From the text on the 101st Airborne books below, list every different date given as a named month with a year, naming each only once and in order of first appearance.

TEXT PROVIDED:

========

When down from the clouds with our weapons of Hell,
we drop to avenge our friends who fell.
Thus all we need when we get the call,
is a handful of silk...and God...that's all.
My first volume of 101st Airborne WWII 'forbidden tales' was published in June of 2006.
So far, as I write this in October, 2006, reaction to the book has been 99% favorable.
Only two veterans of B/502 have criticized me for what I wrote about a certain member of their company. I'll be doing a followup edition, to cover the rest of WW2, as volume 1 only goes up to the summer of 1944 (post-Normandy). In the meantime, I'm writing a contractual book for Zenith Press, (a division of Motorbooks). This is a large format photo history of the 101st Airborne in WW2, entitled "101st Airborne-The Screaming Eagles in WW2". The deadline for this book is January, 2007, with a planned publication date of August, 2007. After that book, I plan to do both volume 2 of AE's and my long-delayed company history of Fox Co. 501 PIR.
'Vanguard of the Crusade' was discontinued by Aegis/Aberjona Press in October, 2006 and is now out of print and unavailable. After the several projects listed above are completed, I'll move on to another writing genre and start my trilogy about life on the Detroit Police Department between 1974-1999. I'll soon post a preview here, of Volume 2, AE's.
AVENGING EAGLES Vol.II WE WAS BAD BASTARDS
In 1944, Nazi propagandists told the French people to be afraid of American Airborne soldiers, because they were mostly violent criminals, who had been released from prisons in America, to serve in combat as parachutists. The above photo of Frank Anness (D/506th), taken in Camp Toccoa, GA in 1942, would've been a good shot to help support their claims. Actually, although Frank's photo looks like it was removed from a post office wall, he never spent a day in jail in his life. However, Frank's 'mug shot' would probably make a good cover photo for Volume 2 of AE's.

========

DATA LISTING:
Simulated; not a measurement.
{"formula": "Ca2TiO4", "space_group": "Pnma", "property": "spin–orbit splittings at the band edges", "method": {"name": "r²SCAN with spin–orbit coupling", "program": "dft", "known_error": "In our tests on 11 semiconductors with no atom heavier than tellurium, r²SCAN's split-off energies were typically 5% under the measured ones (in Carrier and Wei, arXiv:cond-mat/0403409), while its gaps are usually too narrow, and its spin splittings have had only one test against measurement (Sakano et al., arXiv:1205.3005)."}, "notes": ["The bands, and so the gap, were made self-consistent with spin–orbit coupling, with no atom moved.", "The crystal has an inversion, which with time reversal keeps every level twofold, so no band's spins are split.", "Coordinates of k are in the reciprocal axes of the conventional cell.", "The remaining notes are on the crystal's structure and ground state.", "In a wide-gap oxide of Ti, V, Nb, Ta, Mo or W, the gap in r²SCAN is typically 0 to 15% below the measured edge of absorption, by our tests."], "structure": {"cell": {"a": 11.358, "b": 6.754, "c": 5.39}, "sites": [["Ca", "4a", 0, 0, 0], ["Ca", "4c", 0.2224, 0.25, 0.493], ["Ti", "4c", 0.4038, 0.25, 0.9352], ["O", "4c", 0.0478, 0.25, 0.7152], ["O", "4c", 0.4071, 0.25, 0.2756], ["O", "8d", 0.1633, 0.5397, 0.2803]], "relaxed_in": "r²SCAN", "starting_structure": "a guess, made by putting other elements into another crystal's structure, and relaxing or resizing it with learned potentials"}, "values": {"r²SCAN_gap_without_the_coupling_eV": 4.76, "r²SCAN_gap_with_the_coupling_eV": 4.76, "valence_top_at": "zone-boundary point k = (0.5, 0, 0.5)", "conduction_bottom_at": "Γ", "valence_spin_splitting_meV": 0, "valence_spin_splitting_coefficient_α_eV_Å": 0, "conduction_spin_splitting_meV": 0, "conduction_spin_splitting_coefficient_α_eV_Å": 0}, "ground_state": {"method": "r²SCAN", "program": "dft", "energy_above_hull_meV_per_atom": 0, "magnetic_order": "none"}, "notes_on_the_results": {"notes": ["Without the coupling, neither edge is a threefold level that lies clear of the other bands, so no split-off energy is given."]}, "run_times": {"this_property": ["r²SCAN+SOC single point with band energies (28 atoms, 24 k-points, with a search for the band edges): 16 min on 16 vCPUs (Intel Xeon)."]}}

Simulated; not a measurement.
{"formula": "PdAg4Au3", "space_group": "C2/m", "property": "electric field gradients and quadrupole couplings", "method": {"name": "r²SCAN", "program": "our DFT code", "known_error": "In our tests on 74 crystals, 83 quadrupole couplings of various elements lay typically 10% from the measured ones, and within 25% four times in five, though small ones can be far off."}, "notes": ["The gradients are for atoms at rest. Vzz is the tensor's principal value of largest size. A coupling is the size of eQVzz/h, for the isotope's tabulated quadrupole moment Q (Stone, IAEA, INDC(NDS)-0833, 2021). A site's number counts its element's sites in the structure's order. The gradients are calculated with harder PAW data than usual, which can change the gradients at elements other than Au by about a tenth.", "Spin–orbit coupling is left out, which can move the gradients at and beside Au. In our tests it moved some heavy elements' by next to nothing, and Bi's in Bi₂Se₃ by over half.", "The gradient at Pd is what is left of large parts that cancel. In our repeats of gradients over 0.3 × 10²¹ V/m² that passed our other checks, our DFT code's and VASP's sizes differed by over a quarter at 3 of 36 sites of Pd and 12 of 55 of Pt."], "caution": "Some of these results are doubtful; see the notes after them.", "values": {"sites": {"Pd": {"Vzz_1e21_V_per_m2": 2.65, "asymmetry": 0.82, "isotope": "105Pd", "quadrupole_coupling_size_MHz": 42.3, "highest_NQR_line_MHz": 11.5}, "Ag1": {"Vzz_1e21_V_per_m2": -3.48, "asymmetry": 0.03}, "Ag2": {"Vzz_1e21_V_per_m2": -3.58, "asymmetry": 0.16}}}, "structure": {"cell": {"a": 19.553, "b": 2.918, "c": 4.934, "beta": 104.46}, "sites": [["Pd", "2a", 0, 0, 0], ["Ag", "4i", 0.1237, 0, 0.4625], ["Ag", "4i", 0.3774, 0, 0.035], ["Au", "2d", 0, 0.5, 0.5], ["Au", "4i", 0.2499, 0, 0.2493]], "relaxed_in": "r²SCAN", "starting_structure": "a calculated one from the Alexandria database"}, "ground_state": {"method": "r²SCAN", "program": "our DFT code", "energy_above_hull_meV_per_atom": 24, "magnetic_order": "none"}, "notes_on_the_results": {"notes": ["By Löwdin's projections, Au1's d orbitals hold 9.77 electrons, and dxy + dx²−y² − (dxz + dyz)/2 − dz² is −0.02, with z along the axis of Vzz; Au2's d orbitals hold 9.78 electrons, and dxy + dx²−y² − (dxz + dyz)/2 − dz² is −0.01, with z along the axis of Vzz. These counts move charge from anions to cations, so they compare only between sites with like neighbours, and to about 0.03 electron. A positive imbalance makes Vzz more positive, but uneven p orbitals, which aren't counted, often outweigh it.", "At Pd, Ag1 and Ag2, a coarser mesh of k-points may change the gradient by up to a quarter, or by 0.04 × 10²¹ V/m² where it is small.", "Where the asymmetry is near 1, Vzz's sign and axis say little."]}, "run_times": {"this_property": ["Our DFT code, r²SCAN single point with electric field gradients, 2 runs (8 atoms, 800 eV cutoff): 51 s (1,620 k-points) and 97 s (3,240 k-points) on 16 vCPUs (AMD EPYC).", "Our DFT code, r²SCAN single point (8 atoms, 640 k-points): 19 s on 16 vCPUs (AMD EPYC).", "Together these used 45 vCPU-minutes."]}}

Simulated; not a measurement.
{"formula": "CdZn4S5", "space_group": "P3m1", "property": "elastic stiffness", "method": {"name": "r²SCAN, from the stresses under strains of about 1% with the atoms relaxed, at 0 K", "program": "dft", "known_error": "In our tests of r²SCAN on semiconductors and insulators without moments, the bulk modulus was typically 6% from the measured one (167 crystals), and the shear modulus 4%, mostly too high (57)."}, "notes": ["The constants are the independent ones, in Voigt's notation, with x along a and y in the plane of a and b.", "The first three moduli are a polycrystal's, as Hill's means of Reuss's and Voigt's bounds, and they give the sound speeds and the Debye temperature. The hydrostatic bulk modulus is a single crystal's, in the limit of zero pressure. The minimum conductivity is Cahill's estimate of what vibrations alone would carry in the same solid fully disordered, at high temperature, and isn't the crystal's.", "An elastically stable crystal can still have unstable vibrations.", "The remaining notes are on the crystal's structure and ground state.", "The gap in r²SCAN is typically 20 to 30% too narrow, by our tests."], "structure": {"cell": {"a": 3.864, "c": 31.972}, "sites": [["Cd", "1a", 0, 0, 0], ["Cd", "1a", 0, 0, 0.2094], ["Zn", "1a", 0, 0, 0.4092], ["Zn", "1a", 0, 0, 0.6029], ["Zn", "1a", 0, 0, 0.7966], ["Zn", "1b", "1/3", "2/3", 0.1027], ["Zn", "1b", "1/3", "2/3", 0.3123], ["Zn", "1b", "1/3", "2/3", 0.506], ["Zn", "1b", "1/3", "2/3", 0.6998], ["Zn", "1b", "1/3", "2/3", 0.8932], ["S", "1a", 0, 0, 0.0791], ["S", "1a", 0, 0, 0.2885], ["S", "1a", 0, 0, 0.4822], ["S", "1a", 0, 0, 0.676], ["S", "1a", 0, 0, 0.8697], ["S", "1b", "1/3", "2/3", 0.1754], ["S", "1b", "1/3", "2/3", 0.3854], ["S", "1b", "1/3", "2/3", 0.5791], ["S", "1b", "1/3", "2/3", 0.7728], ["S", "1b", "1/3", "2/3", 0.9659]], "relaxed_in": "r²SCAN", "starting_structure": "a calculated one from the Materials Project"}, "values": {"bulk_modulus_GPa": 72.9, "shear_modulus_GPa": 29.6, "young_modulus_GPa": 78.1, "poisson_ratio": 0.32, "elastically_stable": true, "elastic_constants_GPa": {"C11": 112, "C12": 54.3, "C13": 45.3, "C33": 144, "C44": 24.2, "C14": 0.0}, "density_g_per_cm3": 4.29, "hydrostatic_bulk_modulus_GPa": 72.7, "bulk_modulus_bounds_GPa": [72.7, 73.1], "shear_modulus_bounds_GPa": [28.8, 30.4], "universal_anisotropy_index": 0.28, "bulk_over_shear_modulus": 2.47, "young_moduli_along_x_y_z_GPa": [81.7, 81.7, 119], "linear_compressibilities_along_x_y_z_per_TPa": [4.96, 4.96, 3.83], "longitudinal_sound_speed_km_per_s": 5.12, "transverse_sound_speed_km_per_s": 2.62, "mean_sound_speed_km_per_s": 2.94, "debye_temperature_K": 319, "minimum_lattice_thermal_conductivity_W_per_m_K": 0.77}, "ground_state": {"method": "r²SCAN", "program": "dft", "energy_above_hull_meV_per_atom": 23, "magnetic_order": "none"}, "run_times": {"this_property": ["r²SCAN relaxation in a fixed cell for the elastic constants, 3 runs (20 atoms, 64 k-points): from 21 s to 33 s (both of those: 4 steps) on 16 vCPUs, summing to 79 s.", "r²SCAN relaxation in a fixed cell for the elastic constants (20 atoms, 64 k-points, 4 steps): 4 s on one H100 GPU.", "r²SCAN relaxation in a fixed cell for the elastic constants (20 atoms, 64 k-points, 3 steps): 24 s on 4 vCPUs (Intel Xeon 6975P-C).", "Together these used 23 vCPU-minutes and 4 s of an H100."]}}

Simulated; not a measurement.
{"formula": "K2CeMgS4", "space_group": "P2/m", "property": "electric field gradients and quadrupole couplings", "method": {"name": "r²SCAN+rVV10", "program": "dft", "known_error": "In our tests on 74 crystals, 83 quadrupole couplings of various elements lay typically 10% from the measured ones, and within 25% four times in five, though small ones can be far off."}, "notes": ["The gradients are for atoms at rest. Vzz is the tensor's principal value of largest size. A coupling is the size of eQVzz/h, for the isotope's tabulated quadrupole moment Q (Stone, IAEA, INDC(NDS)-0833, 2021). A site's number counts its element's sites in the structure's order.", "Spin–orbit coupling is left out, which can move the gradients at and beside Ce. In our tests it moved some heavy elements' by next to nothing, and Bi's in Bi₂Se₃ by over half.", "The remaining notes are on the crystal's structure and ground state.", "r²SCAN leaves the 4f electron of trivalent Ce at the Fermi level, which can make an insulator a metal. A partly filled 4f shell has several states in r²SCAN, and a calculation can end in one that is up to 0.1 eV per atom above the lowest.", "The gap in r²SCAN+rVV10 is typically 20 to 30% too narrow, by our tests."], "caution": "Some of these results are doubtful; see the notes after them.", "values": {"sites": {"K1": {"Vzz_1e21_V_per_m2": -2.13, "asymmetry": 0.23, "isotope": "39K", "quadrupole_coupling_size_MHz": 3.11, "highest_NQR_line_MHz": 1.57}, "K2": {"Vzz_1e21_V_per_m2": -2.29, "asymmetry": 0.17, "isotope": "39K", "quadrupole_coupling_size_MHz": 3.33, "highest_NQR_line_MHz": 1.67}, "Ce": {"Vzz_1e21_V_per_m2": 7.85, "asymmetry": 0.83}, "Mg": {"Vzz_1e21_V_per_m2": -0.26, "asymmetry": 0.74, "Vzz_axis": "along b", "isotope": "25Mg", "quadrupole_coupling_size_MHz": 1.24, "highest_NQR_line_MHz": 0.342}, "S1": {"Vzz_1e21_V_per_m2": 0.52, "asymmetry": 0.73, "isotope": "33S", "quadrupole_coupling_size_MHz": 0.875, "highest_NQR_line_MHz": 0.475}, "S2": {"Vzz_1e21_V_per_m2": -1.33, "asymmetry": 0.93, "isotope": "33S", "quadrupole_coupling_size_MHz": 2.22, "highest_NQR_line_MHz": 1.26}}}, "structure": {"cell": {"a": 6.745, "b": 4.045, "c": 7.61, "beta": 107.85}, "sites": [["K", "1a", 0, 0, 0], ["K", "1e", 0.5, 0.5, 0], ["Ce", "1f", 0, 0.5, 0.5], ["Mg", "1g", 0.5, 0, 0.5], ["S", "2m", 0.2396, 0, 0.7036], ["S", "2n", 0.2703, 0.5, 0.3043]], "relaxed_in": "r²SCAN+rVV10", "starting_structure": "a calculated one from the Alexandria database"}, "ground_state": {"method": "r²SCAN+rVV10", "program": "dft", "energy_above_hull_meV_per_atom": 32, "magnetic_order": "none"}, "notes_on_the_results": {"notes": ["Where the asymmetry is near 1, Vzz's sign and axis say little.", "The remaining notes are on the crystal's structure and ground state.", "Its Ce comes out tetravalent, with no moment, which is doubtful in a compound without N, O, F or Cl: in our tests Ce was trivalent in all 30 such compounds that had a gap and a measured structure, though most of their formulas ask for that. So the real crystal, if it exists, may have moments on Ce, and then a narrower gap or none, whatever the method's usual error."]}, "run_times": {"this_property": ["r²SCAN+rVV10 single point with electric field gradients (8 atoms, 200 k-points): 45 s on 4 vCPUs (Intel Xeon)."]}}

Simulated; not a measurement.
{"formula": "Ti4Mn3Co", "space_group": "P4/mmm", "property": "magnetic ground state among collinear orders", "method": {"name": "r²SCAN", "program": "dft", "known_error": "On metals of V to Ni other than oxides and halides in our tests, it told rightly whether a magnet has a net moment or is an antiferromagnet in 82 of 96, made strong magnets' net moments 14% too large on average, and gave moments to 13 of 22 that have no magnetic order. Its competing phases and elements may have used any of our builds. Put on one zero, their energies agreed within 0.13 meV per atom in nine of ten, but about one magnetic run in fifty ended in another state."}, "notes": ["The moments are spins alone, and a site's is that within a sphere whose radius is about 0.4 of its atom's shortest bond.", "A label such as Ti1 counts that element's sites, in the structure's order.", "Moments that are too large can reverse the polarisation's sign, as they do in iron.", "r²SCAN puts the magnetic metals Cr, Fe and Co too low in energy beside many of their compounds, so one that has been made can seem unstable, most of all where that element is among its competing phases.", "In our tests r²SCAN made most magnetic metals' net moments too large, a few by over half. A weak moment can be several times too large, and even a large one may not be real."], "caution": "Some of these results are doubtful; see the notes after them.", "structure": {"cell": {"a": 2.993, "c": 11.993}, "sites": [["Ti", "2g", 0, 0, 0.1345], ["Ti", "2g", 0, 0, 0.3752], ["Mn", "1c", 0.5, 0.5, 0], ["Mn", "2h", 0.5, 0.5, 0.2541], ["Co", "1d", 0.5, 0.5, 0.5]], "relaxed_in": "r²SCAN", "starting_structure": "a guess, made by putting other elements into a known structure and scaling its cell"}, "values": {"magnetic_order": "ferrimagnetic", "kind_of_order_is_decided_in_this_method": true, "net_moment_μB_per_formula_unit": 1.62, "magnetisation_T": 0.18, "site_moments_μB": {"Ti1": -0.63, "Ti2": -0.1, "Mn1": 2.65, "Mn2": 0.93, "Co": -1.06}, "spin_polarisation_at_fermi_level_percent": -65, "list_of_orders": [{"order": "the ground state's order (spins opposed in all of the Co–Mn2 pairs at 2.95 Å, none of the Mn1–Mn1 pairs at 2.99 Å and none of the Mn2–Mn2 pairs at 2.99 Å)", "energy_meV_per_magnetic_atom": -5.4}, {"order": "parallel spins on Mn1 and Co with Ti1 opposed", "energy_meV_per_magnetic_atom": 0}, {"order": "spins opposed in none of the Co–Mn2 pairs at 2.95 Å, half of the Mn1–Mn1 pairs at 2.99 Å and half of the Mn2–Mn2 pairs at 2.99 Å (0.3 to 2.7 μB on Mn)", "energy_meV_per_magnetic_atom": 58}]}, "ground_state": {"method": "r²SCAN", "program": "dft", "energy_above_hull_meV_per_atom": 4}, "notes_on_the_results": {"notes": ["By their coarse meshes of k-points, the list's energies can be several meV off.", "The polarisation is averaged over about 0.1 eV, and is negative since it favours the minority spin.", "Spins are opposed in all of the Co–Mn2 pairs at 2.95 Å and in none of the Co–Co pairs at 2.99 Å.", "This is the lowest state found from 22 collinear starts. The list's distances and energies, per Mn or Co atom, are from rougher runs with fewer k-points, on the structure relaxed from parallel spins. With the two compared states relaxed and with the full k-points, this state lies 4.3 meV per Mn or Co atom below the state whose large Mn and Co spins are parallel. The list leaves out further states, from +61 up."]}}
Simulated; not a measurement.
{"formula": "MnNi2Ga2", "space_group": "P-3m1", "property": "plasma frequency and Fermi velocity", "method": {"name": "r²SCAN", "program": "The DFT code and BoltzTraP2 26.3.1", "known_error": "In our tests on 28 metals, its plasma frequencies missed the measured ones by 13% in the median and were mostly too high, most of all in the magnets Fe and FeSn, at 1.7 and 2.6 times the measured."}, "notes": ["BoltzTraP2 interpolated the bands from 884 irreducible k-points. The sums over the Fermi surface are at 300 K, without spin–orbit coupling. The plasma frequency is Drude's, unscreened. All electrons are taken to have one mean free path λ, which isn't calculated. Correlations that make electrons heavier are left out.", "These are the figures of the magnetic order that is given, and can change much with that order.", "The remaining notes are on the crystal's structure and ground state.", "r²SCAN can give a metal moments that are too large, or that the real one lacks, and can choose the wrong order."], "structure": {"cell": {"a": 4.066, "c": 4.796}, "sites": [["Mn", "1a", 0, 0, 0], ["Ni", "2d", "1/3", "2/3", 0.1521], ["Ga", "2d", "1/3", "2/3", 0.6516]], "relaxed_in": "r²SCAN", "starting_structure": "a calculated one from the Alexandria database"}, "values": {"plasma_frequency_eV": 5.71, "rms_fermi_velocity_1e5_m_per_s": 6.57, "resistivity_times_mean_free_path_1e-16_ohm_m2": 10.2, "lowest_plasma_frequency_eV": 5.54, "highest_plasma_frequency_eV": 6.03, "resistivity_times_mean_free_path_along_best_axis_1e-16_ohm_m2": 9.39, "resistivity_times_mean_free_path_along_worst_axis_1e-16_ohm_m2": 10.7, "spin_polarisation_of_current_percent": 34}, "ground_state": {"method": "r²SCAN", "program": "dft", "energy_above_hull_meV_per_atom": 72, "magnetic_order": "ferromagnetic"}, "notes_on_the_results": {"notes": ["The plasma frequency is 5.54 eV in the ab plane and 6.03 along c, with a root mean square of 5.71.", "The resistivity times λ is 10.7 × 10⁻¹⁶ Ω m² in the ab plane and 9.39 along c, with a harmonic mean of 10.2.", "The mean plasma frequency is 4.68 eV for the majority spin and 3.27 eV for the minority spin, which add in squares. In these sums the two spins have 0.23 and 0.17 states per eV and atom, with root-mean-square velocities of 7.07 and 5.81 × 10⁵ m/s. With one relaxation time, the current's spin polarisation is 34%, in favour of the majority spin."]}, "run_times": {"this_property": ["r²SCAN single point with band energies (5 atoms, 1,440 k-points, bands at 131 k-points, spin-polarised): 33 s on 4 vCPUs (AMD EPYC).", "r²SCAN single point with band energies, 4 runs (5 atoms, 1,440 k-points, spin-polarised): from 12 s (bands at 320 k-points) to 17 s (bands at 884 k-points) on 16 vCPUs (AMD EPYC), summing to 58 s.", "BoltzTraP2, band interpolation and Boltzmann transport, 3 runs (5 atoms): from 12 s (8 bands, 131 irreducible k-points) to 18 s (7 bands, 884 irreducible k-points) on 4 vCPUs (AMD EPYC), summing to 43 s.", "Together these used 21 vCPU-minutes."]}}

========

TASK RESPONSE:
- June of 2006
- October, 2006
- January, 2007
- August, 2007